South Africa: Bato & Spray shipwrecks

SAHRA Maritime and Underwater Cultural Heritage

January 8:

Staaten Generaal under Vice-Admiral Pieter Melville.
The Staaten Generaal was renamed 'Bato' after it had finished serving in the North Sea and was moved to Cape Town

“This day in our shipwreck and aeronautical wreck history”

1806: Bato, this 74-gun Dutch ship of the line was scuttled on Long Beach in Simons Town in False Bay in the Western Cape. The Bato was a 74-gun Dutch ship of the line built in 1784 in the Rotterdam shipyards. Initially named Staaten Generaal, she was renamed Bato after completing her service for the Dutch in the North Sea.

Edges of burnt timber on the Bato (1806) in 2012

She served in defending Amsterdam and then as part of the East India squadron, travelling between Cape Town and Batavia.
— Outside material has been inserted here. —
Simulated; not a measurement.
{"formula": "LaNi5", "space_group": "P6/mmm", "property": "magnetic order and moments", "units": {}, "notes": ["The measured volume is a single paper's, mostly at room temperature, and other papers' can differ from it by 1 or 2%.", "The starting structure is a measured one from the Crystallography Open Database, with 6 atoms in the primitive cell.", "Each ground state has the lowest of a few collinear magnetic orders, which needn't be the real crystal's.", "A method without structure_from relaxed the crystal itself. Its time sums all of its runs on this crystal, with any search of magnetic orders. A method with structure_from starts from that ground state, whose runs its time leaves out, and so does one with relaxed_again_from, which then relaxes the crystal by its own method. Runs on elements and free atoms, which many crystals share, are mostly left out too. Machines differ, so like runs' times can differ severalfold. K-points are counted before symmetry."], "measured": [{"quantity": "magnetic order", "value": "none", "conditions": "from the magnetic susceptibility", "source": "Schlapbach, Journal of Physics F Metal Physics, 1980"}], "calculated": {"the local density approximation": [{"method": "LDA, among collinear orders", "program": "our DFT code", "qualified_as": {"magnetic order": "with moments that are too faint to trust"}, "values": {"magnetic order": "ferromagnetic"}, "volume_above_measured_percent": -8.7, "vCPU_hours": 0.32, "longest_run": "Our DFT code, LDA single point (12 atoms, 288 k-points, spin-polarised, light settings): 55 s on 4 vCPUs (Intel Xeon)"}], "GGAs": [{"method": "AM05, among collinear orders", "program": "VASP 6.6.1", "qualified_as": {"magnetic order": "undecided"}, "values": {"magnetic order": "ferromagnetic"}, "volume_above_measured_percent": -5.7}, {"method": "BLYP, among collinear orders", "program": "our DFT code", "values": {"magnetic order": "ferromagnetic"}, "volume_above_measured_percent": 4.9, "vCPU_hours": 0.5, "longest_run": "Our DFT code, BLYP single point (6 atoms, 441 k-points, spin-polarised, light settings): 1.8 min on 4 vCPUs (Intel Xeon)"}, {"method": "PBE, among collinear orders", "program": "our DFT code", "values": {"magnetic order": "ferromagnetic"}, "volume_above_measured_percent": -0.5, "vCPU_hours": 0.37, "longest_run": "Our DFT code, PBE single point (6 atoms, 441 k-points, spin-polarised, light settings): 78 s on 4 vCPUs (AMD EPYC)"}, {"method": "PBEsol, among collinear orders", "program": "our DFT code", "qualified_as": {"magnetic order": "undecided"}, "values": {"magnetic order": "ferromagnetic"}, "volume_above_measured_percent": -5.4, "vCPU_hours": 0.58, "longest_run": "Our DFT code, PBEsol single point (6 atoms, 441 k-points, spin-polarised, light settings): 61 s on 4 vCPUs (Intel Xeon)"}, {"method": "revPBE, among collinear orders", "program": "our DFT code", "values": {"magnetic order": "ferromagnetic"}, "volume_above_measured_percent": 1.7, "vCPU_hours": 0.43, "longest_run": "Our DFT code, revPBE single point (6 atoms, 441 k-points, spin-polarised, light settings): 73 s on 4 vCPUs (Intel Xeon)"}, {"method": "RPBE, among collinear orders", "program": "our DFT code", "values": {"magnetic order": "ferromagnetic"}, "volume_above_measured_percent": 2.5, "vCPU_hours": 0.54, "longest_run": "Our DFT code, RPBE single point (6 atoms, 441 k-points, spin-polarised, light settings): 2.3 min on 4 vCPUs (Intel Xeon)"}], "GGAs with dispersion forces": [{"method": "BEEF-vdW, among collinear orders", "program": "VASP 6.6.1", "values": {"magnetic order": "ferromagnetic"}, "volume_above_measured_percent": 1.9}, {"method": "optB86b-vdW, among collinear orders", "program": "VASP 6.6.1", "values": {"magnetic order": "ferromagnetic"}, "volume_above_measured_percent": -3.1}, {"method": "optB88-vdW, among collinear orders", "program": "VASP 6.6.1", "values": {"magnetic order": "ferromagnetic"}, "volume_above_measured_percent": -1.1}, {"method": "PBE+D3, among collinear orders", "program": "our DFT code", "values": {"magnetic order": "ferromagnetic"}, "volume_above_measured_percent": -4.2, "vCPU_hours": 0.46, "longest_run": "Our DFT code, PBE+D3 single point (6 atoms, 441 k-points, spin-polarised, light settings): 49 s on 4 vCPUs (AMD EPYC)"}, {"method": "rev-vdW-DF2, among collinear orders", "program": "VASP 6.6.1", "values": {"magnetic order": "ferromagnetic"}, "volume_above_measured_percent": -2.6}, {"method": "revPBE+D3, among collinear orders", "program": "our DFT code", "values": {"magnetic order": "ferromagnetic"}, "volume_above_measured_percent": -5.3, "vCPU_hours": 0.37, "longest_run": "Our DFT code, revPBE+D3 single point (6 atoms, 441 k-points, spin-polarised, light settings): 65 s on 4 vCPUs (AMD EPYC)"}, {"method": "rVV10, among collinear orders", "program": "VASP 6.6.1", "values": {"magnetic order": "ferromagnetic"}, "volume_above_measured_percent": 1.4}, {"method": "vdW-DF-cx, among collinear orders", "program": "VASP 6.6.1", "values": {"magnetic order": "ferromagnetic"}, "volume_above_measured_percent": -4.6}, {"method": "vdW-DF2, among collinear orders", "program": "VASP 6.6.1", "values": {"magnetic order": "ferromagnetic"}, "volume_above_measured_percent": 8.2}, {"method": "vdW-DF3-opt2, among collinear orders", "program": "VASP 6.6.1", "values": {"magnetic order": "ferromagnetic"}, "volume_above_measured_percent": -3.0}], "meta-GGAs": [{"method": "LAK, among collinear orders", "program": "VASP 6.6.1", "values": {"magnetic order": "ferromagnetic"}, "volume_above_measured_percent": 3.5}, {"method": "MS2, among collinear orders", "program": "VASP 6.6.1", "notes": ["In our tests on magnetic metals, MS2's runs in VASP on one structure settled in states up to 0.17 eV per atom apart."], "values": {"magnetic order": "ferromagnetic"}, "volume_above_measured_percent": -4.8}, {"method": "revTPSS, among collinear orders", "program": "VASP 6.6.1", "values": {"magnetic order": "ferromagnetic"}, "volume_above_measured_percent": -5.4}, {"method": "r²SCAN+D3, among collinear orders", "program": "our DFT code", "notes": ["In our tests, without D3, r²SCAN made most magnetic metals' net moments too large, a few by over half. A weak moment can be several times too large, and even a large one may not be real."], "values": {"magnetic order": "ferromagnetic"}, "volume_above_measured_percent": -4.9, "vCPU_hours": 1.4, "longest_run": "Our DFT code, r²SCAN+D3 relaxation (12 atoms, 504 k-points, spin-polarised, 5 steps): 2.3 min on 16 vCPUs (Intel Xeon)"}, {"method": "r²SCAN+D4, among collinear orders", "program": "our DFT code", "notes": ["In our tests, without D4, r²SCAN made most magnetic metals' net moments too large, a few by over half. A weak moment can be several times too large, and even a large one may not be real."], "values": {"magnetic order": "ferromagnetic"}, "volume_above_measured_percent": -4.2, "vCPU_hours": 1.4, "longest_run": "Our DFT code, r²SCAN+D4 relaxation (12 atoms, 504 k-points, spin-polarised, 5 steps): 2.5 min on 16 vCPUs (AMD EPYC)"}, {"method": "r²SCAN+rVV10, among collinear orders", "program": "our DFT code", "notes": ["In our tests, without rVV10, r²SCAN made most magnetic metals' net moments too large, a few by over half. A weak moment can be several times too large, and even a large one may not be real."], "values": {"magnetic order": "ferromagnetic"}, "volume_above_measured_percent": -4.5, "vCPU_hours": 2.7, "longest_run": "Our DFT code, r²SCAN+rVV10 relaxation (12 atoms, 504 k-points, spin-polarised, 5 steps): 5.0 min on 16 vCPUs (Intel Xeon)"}, {"method": "r²SCAN, among collinear orders", "program": "our DFT code", "notes": ["In our tests r²SCAN made most magnetic metals' net moments too large, a few by over half. A weak moment can be several times too large, and even a large one may not be real."], "values": {"magnetic order": "ferromagnetic"}, "volume_above_measured_percent": -3.3, "vCPU_hours": 2.7, "longest_run": "Our DFT code, r²SCAN relaxation (12 atoms, 504 k-points, spin-polarised, 5 steps): 7.2 min on 16 vCPUs (Intel Xeon)"}, {"method": "r²SCAN, among collinear orders", "program": "VASP 6.6.1", "notes": ["In our tests r²SCAN made most magnetic metals' net moments too large, a few by over half. A weak moment can be several times too large, and even a large one may not be real."], "values": {"magnetic order": "ferromagnetic"}, "volume_above_measured_percent": -3.4}], "hybrid functionals": [{"method": "B3LYP, among a few collinear orders from r²SCAN's search", "program": "our DFT code", "qualified_as": {"magnetic order": "its energy against the other sort of order wasn't established"}, "values": {"magnetic order": "ferromagnetic"}, "volume_above_measured_percent": 3.5, "vCPU_hours": 71, "longest_run": "Our DFT code, B3LYP relaxation (12 atoms, 126 k-points, spin-polarised, 10 steps): 61 min on 32 vCPUs (AMD EPYC)"}, {"method": "HSE06+D3, among a few collinear orders from r²SCAN's search", "program": "our DFT code", "qualified_as": {"magnetic order": "its energy against the other sort of order wasn't established"}, "values": {"magnetic order": "ferromagnetic"}, "volume_above_measured_percent": -5.9, "vCPU_hours": 18, "longest_run": "Our DFT code, HSE06+D3 single point (12 atoms, 126 k-points, spin-polarised): 15 min on 32 vCPUs (AMD EPYC)"}, {"method": "HSE06, among a few collinear orders from r²SCAN's search", "program": "our DFT code", "qualified_as": {"magnetic order": "its energy against the other sort of order wasn't established"}, "values": {"magnetic order": "ferromagnetic"}, "volume_above_measured_percent": 1.7, "vCPU_hours": 26, "longest_run": "Our DFT code, HSE06 relaxation (12 atoms, 126 k-points, spin-polarised, 7 steps): 23 min on 32 vCPUs (AMD EPYC)"}, {"method": "HSEsol, among a few collinear orders from r²SCAN's search", "program": "our DFT code", "qualified_as": {"magnetic order": "its energy against the other sort of order wasn't established"}, "values": {"magnetic order": "ferromagnetic"}, "volume_above_measured_percent": -4.5, "vCPU_hours": 17, "longest_run": "Our DFT code, HSEsol relaxation (6 atoms, 252 k-points, spin-polarised, 6 steps): 20 min on 16 vCPUs (Intel Xeon)"}, {"method": "r²SCAN0, among a few collinear orders from r²SCAN's search", "program": "our DFT code", "notes": ["In a magnetic alloy or element, r²SCAN0 has several states of the d orbitals, and one of lower symmetry may lie below this one. In our tests in HSE06 one did in four of eight such metals, by 0.04 to 0.21 eV per atom. Opposed spins can themselves lower the symmetry and reach such a state, so the difference between the two orders may be off by as much."], "values": {"magnetic order": "ferrimagnetic"}, "volume_above_measured_percent": 1.9, "vCPU_hours": 70, "longest_run": "Our DFT code, r²SCAN0 relaxation (12 atoms, 126 k-points, spin-polarised, 7 steps): 44 min on 32 vCPUs (AMD EPYC)", "notes_on_the_results": {"notes": ["Its relaxed structure has space group Pmma."]}}, {"method": "r²SCANh, among a few collinear orders from r²SCAN's search", "program": "our DFT code", "qualified_as": {"magnetic order": "its energy against the other sort of order wasn't established"}, "values": {"magnetic order": "ferromagnetic"}, "volume_above_measured_percent": -3.2, "vCPU_hours": 41, "longest_run": "Our DFT code, r²SCANh single point (12 atoms, 126 k-points, spin-polarised): 18 min on 32 vCPUs (AMD EPYC)"}]}, "without_a_value": [{"methods": ["PBE+U in our DFT code"], "why": "Our set-up doesn't run it: PBE+U's Hubbard U and elements' energies were fitted to oxides, and don't hold in an alloy."}, {"methods": ["PBE0 in our DFT code"], "why": "It gave no result. The electrons lost their state as the crystal relaxed in PBE0."}, {"methods": ["SCAN in VASP"], "why": "Our set-up doesn't run it."}, {"methods": ["OFR2 in VASP"], "why": "Our set-up doesn't run it."}]}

On 27 February 1804, the Bato returned to Table Bay and would never leave South African waters again. Deemed unseaworthy, the vessel was used as a floating battery to defend Simon's Town.

What remains of the main site of the wreck of the Bato (1806) is visible on satellite images, with much kelp having grown over it

The crew was ordered to burn it when the Dutch lost the Battle of Blaauwberg to the British and a new occupation became inevitable. Today very little of the wreck remains, but because it is a very shallow wreck in a sheltered bay, it has seen been the subject of many maritime archaeological projects. Timber and conglomerated iron and kelp patches make this wreck visible on satellite images too. The unit last inspected this wreck in November 2020.

One of the Bato's (1806) guns which stands in front of the Simon's Town post office

1906: Spray, this wooden steam-powered fishing ketch wrecked on North Patch Reef at Bird Island in Algoa Bay in the Eastern Cape. Two lives were lost as a result of the wrecking.